Indeed, quite honestly the golden age of Bad Religion may yet be ahead of us. As some have noticed, the songs have, over the years, grown steadly more thoughtful and insightful. For who could have seen anyone sneaking songs like Sorrow, with it’s rather slow (almost Dream Of Unityish) tempo, into the mix of Suffer or Against the Grain? Nor would the amazing harmonies and experience of hearing the choruses of Epiphany fit anyplace, even in Stranger Than Fiction in which the harmonies abounded.

Where are the little tidbits that the describe the songs asks the reader? Why am I being swooned in wit? Why indeed! For this CD is much like an experience, you could describe a section or two, but it would fail to portray the whole sensation that you remember and look forward to every time your speakers burst forth in joyful song.
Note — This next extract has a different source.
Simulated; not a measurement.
{"formula": "BaHfS3", "space_group": "Pnma", "property": "dielectric response", "method": {"name": "r²SCAN perturbation theory, at 0 K", "program": "dft", "known_error": "In our tests against measurements, in r²SCAN, electronic permittivities over 5, in transition metals' compounds, were typically 16% too high (12 crystals), and static ones over 40 were from 6 to 130% too high, the largest worst (8, mostly measured at room temperature)."}, "notes": ["The indices and the reflectance, at normal incidence, hold well below the gap and above the vibrations, and the polarisability is by Clausius and Mossotti's relation. A single permittivity is a mean over directions, and the single index and the reflectance follow from the mean electronic permittivity. The principal indices are listed lowest first, and the birefringence is their spread.", "Tensors have x along a and y in the plane of a and b, and a Born tensor is that of the atom at its site's listed position, with a row for each direction of the field. An element's sites are numbered in the structure's order.", "The listed frequencies are harmonic, at Γ and transverse, with each degenerate set given once. Stability away from Γ wasn't calculated.", "The values leave out spin–orbit coupling.", "The remaining notes are on the crystal's structure and ground state.", "The gap in r²SCAN is typically 20 to 30% too narrow, by our tests.", "With spin–orbit coupling a gap in r²SCAN is usually too narrow, so it needn't be nearer the real one than the gap without."], "caution": "Some of these results are doubtful; see the notes after them.", "structure": {"cell": {"a": 7.059, "b": 9.96, "c": 7.012}, "sites": [["Ba", "4c", 0.0412, 0.25, 0.4917], ["Hf", "4a", 0, 0, 0], ["S", "4c", 0.4961, 0.25, 0.5591], ["S", "8d", 0.2144, 0.5308, 0.7147]], "relaxed_in": "r²SCAN", "starting_structure": "a calculated one from the Materials Project"}, "values": {"static_permittivity": 48.5, "electronic_permittivity": 7.61, "ionic_permittivity": 40.8, "refractive_index": 2.76, "principal_refractive_indices": [2.75, 2.762, 2.764], "birefringence": 0.015, "reflectance_below_the_gap": 0.219, "electronic_polarisability_Å3_per_formula_unit": 20.2, "static_permittivity_tensor": [[47.1, 0, 0], [0, 49.2, 0], [0, 0, 49.0]], "electronic_permittivity_tensor": [[7.63, 0, 0], [0, 7.64, 0], [0, 0, 7.56]], "born_charges_e": [{"site": "Ba", "mean": 2.73, "tensor": [[2.7, 0, 0.19], [0, 2.72, 0], [0.2, 0, 2.75]]}, {"site": "Hf", "mean": 7.12, "tensor": [[7.11, -0.01, -0.48], [0, 7.2, -0.61], [0.6, 0.77, 7.06]]}, {"site": "S1", "mean": -3.29, "tensor": [[-1.92, 0, -0.14], [0, -5.82, 0], [0, 0, -2.12]]}, {"site": "S2", "mean": -3.28, "tensor": [[-3.95, 0.05, 1.9], [0.06, -2.05, 0], [1.84, -0.05, -3.85]]}], "infrared_active_frequencies_cm-1": [48, 61, 64, 65, 69, 70, 114, 114, 116, 128, 133, 134, 145, 149, 153, 166, 167, 177, 188, 197, 221, 291, 297, 305, 305], "permittivity_that_each_adds": [2.05, 0.03, 5.0, 0.0, 3.83, 2.43, 6.73, 7.12, 7.03, 0.91, 0.8, 0.14, 0.45, 0.05, 0.26, 0.56, 0.34, 0.34, 0.1, 0.02, 0.05, 0.06, 0.92, 0.83, 0.78], "other_optical_frequencies_cm-1": [47, 55, 57, 60, 64, 77, 78, 79, 81, 88, 96, 111, 120, 140, 147, 165, 169, 169, 179, 179, 210, 216, 221, 229, 293, 298, 298, 298, 310, 399, 415, 434], "highest_polar_longitudinal_frequency_cm-1": 384}, "ground_state": {"method": "r²SCAN", "program": "dft", "energy_above_hull_meV_per_atom": 0, "magnetic_order": "none"}, "notes_on_the_results": {"notes": ["The k-mesh may be coarse for the vibrations. It wasn't refined further, since a small error in their forces would change the static permittivity by under 4%.", "Of the 40.8 that the ions add to the mean permittivity, 7.12 comes from the vibration at 114 cm⁻¹ (kinetic energy 78% S and 17% Ba), 7.03 from that at 116 cm⁻¹ (66% S and 25% Ba) and 6.73 from that at 114 cm⁻¹ (65% S, 23% Ba and 12% Hf). The lowest vibration that adds 0.1 or more is at 48 cm⁻¹ (88% Hf), and adds 2.05. The polar vibrations' mean frequency, weighted by what each adds and taken over inverse squares, is 88 cm⁻¹.", "The lowest optical vibration's kinetic energy is 77% Hf and 14% Ba, and the highest one's 100% S.", "The structure's symmetry forbids piezoelectricity.", "The remaining notes are on the crystal's structure and ground state.", "Learned potentials relaxed some other structures of this formula and put them higher, and DFT didn't calculate them, so one may still be lower."]}, "run_times": {"this_property": ["r²SCAN DFPT Γ-point phonons, permittivity and Born charges with their ground state (20 atoms, 36 k-points, further k-points of its own for the field's response): 2.9 min on 16 vCPUs (AMD EPYC)."]}}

This record is quite truly something new, and it is quite truly Bad Religion.


Lost Along The Way

Peel away this veneer that clouds my eyes
Pull back the blinders that show only lies
For too long it has been denied
The ability to be greater and to be alive

If this is truly what living is
Then it is quite simply a tease
There is nothing left to believe in
That is the thirst you cannot please

What is considered to be some of the greatest triumphs of man
Are mearly things that should be damned
For one thing that has been lost is the power to create
All that is left is to condescent and berate

I’ve been searching for hope for so long
Not the kind that can be marketed or sold for a soul
But something that can bring me from these ashes and feel whole
And right now I’m ashamed of the human race to which I belong


When Dreams Come True

And so a dream came true
And this dream involved you
And a year ago I would have been thrilled
And now the flames of one sided passion have chilled

It’s not a letdown to me
But things happen in ways you can’t forsee
In fact I found it rather ironic
When you stop wanting something it clicks


Plight Of The Fallen

This poem is kind of based on the old addage of “just because you can see doesn’t mean you aren’t blind” and some real life experiences.

And So she’s gone
Left you after so long
For a time you sat and wondered
What had I done wrong?

Then one day she told you
Just what her problems were
You said OK I’ll be better
And told her there’s a home waiting for her

There was something she told you
That I don’t think you understand
She told you to find yourself
That she wanted some substance to her man

For one fault you’ve always had
That’s led you many a time to be mad
Is feeling sorry for yourself
And putting everyone else on the shelf

Even now you want her back
But can you honestly say
That it’s because you want what’s best for her
Or because you don’t want to live this way

And she gave you these goals
But you still want to end it all
Standing on death’s lonely shoals
Ready to take that fall

You want something to believe in
Then believe in yourself
You have all the pieces to the puzzle
Then put them together and make something of yourself!